Forbes Family Office Reveals National Ambition (Exclusive)

Forbes is taking its gold-plated brand in a new direction. The Forbes Family Trust says it is planning to leverage its high-profile name and wealth management experience to launch a national multifamily office.

"We see an opportunity to have a national RIA multifamily office brand with the Forbes name," says Scott Gregorchuk, chief executive of Forbes Family Trust. "We are surgically targeting the right advisors and investment advisory firms to join our effort."

Forbes is pursuing both acquisitions and strategic partnerships with an equity stake, Gregorchuk says. "We want to maintain flexibility and find the right teams where there are solutions for both parties."

 

READY FOR ACTION

The multifamily office is "ready to take action" and begin a national rollout if it finds the right advisor team, according to Gregorchuk. "We're not in a rush, so it could be one month or it could be six months," he says.

Founded in 2009 by the Forbes family as a multifamily office, Forbes Family Trust joined forces with LGL Partners, a Philadelphia-based multifamily office, two years later. LGL is the successor firm to Brooks Capital Group, a family office founded by Brook Lenfest in 2000 to handle his family's investments after it sold Lenfest Communications to cable giant Comcast.

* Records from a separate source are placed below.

Machine-learning estimates, not calculations

compound, symmetry, system, functional, remark, result
4H-SiC, P63mc, N atom at an interstitial site beside a Zn_C substitution, estimated HSE06, shallow levels aren't counted, E(-2/-3) − E_VBM 3.14 eV
bulk 2H-WSe2, -, nearest-neighbor pair of a Si_W substitution and a N atom occupying a Se site, estimated HSE06, shallow levels aren't counted, energy of the -2/-3 transition above the valence band top 1.28 eV
zinc-blende GaP, -, Te substituting for P and one Na atom in place of a host Ga atom side by side, ML-estimated HSE06, shallow levels aren't counted, ε(+1/0) referenced to the valence band edge 0.04 eV
wurtzite ZnO, P63mc, Cu on Zn's site next to interstitial Cr, surrogate HSE06, shallow levels aren't counted, E(+3/+2) − E_VBM 0.54 eV
CaF2, Fm-3m, 1NN complex of a single Ca vacancy with one O atom in place of a host F atom, ML-predicted HSE06, shallow levels aren't counted, ε(0/-1) referenced to the valence band edge 2.49 eV
zinc-blende GaAs, -, complex of a Si_Ga substitution and a Mn_i interstitial, ML-predicted HSE06, shallow levels aren't counted, location of ε(+2/+1) above the valence band edge 0.52 eV
theta-Al2O3, -, complex of Ti on the Al sublattice and Ge substituting for Al at nearest-neighbour separation, ML-predicted HSE06, shallow levels aren't counted, transition level above valence band (-1/-2) 6.25 eV
sinoite (Si2N2O), -, Ga substituting for O in the first coordination shell of an extra F atom between lattice sites, ML-estimated HSE06, shallow levels aren't counted, +3/+2 charge-state transition energy above the VBM 0.28 eV
monoclinic Ga2O3, -, Cl interstitial adjacent to a single Cu interstitial, ML-HSE06, shallow levels aren't counted, transition level above valence band (+1/0) 3.14 eV
wurtzite GaN, P63mc, Ba_Ga-Na_Ga pair, estimated HSE06, shallow levels aren't counted, -2/-3 level relative to the VBM 2.09 eV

LGL has an equity interest in the Forbes firm; smaller stakes in the company are also owned by Gregorchuk, Chief Investment Officer William Luterman and President Keith M. Bloomfield. Company executives declined to discuss ownership stakes held by members of the Forbes family.

The combined firms, which will be marketed under the Forbes name, have about $1.5 billion in assets, according to Gregorchuk, and serve about 30 families with a staff of 15 advisors.

Yet so far, Forbes Family Trust has attracted little attention. An ADV form filed with regulators late last year said the firm had 10 or fewer clients; in July, Gregorchuk said the combined firm had 30 clients. "They have a gold-plated brand like Rockefeller and Guggenheim, but they haven't done much with it," says one well-connected insider. "I don't see them around much, and I don't know anyone who uses them."

 

RAMPING UP

That may change, as the multifamily office ramps up its marketing efforts to take advantage of its famous name - best known for the eponymous business magazine that unabashedly extols the virtues of capitalism.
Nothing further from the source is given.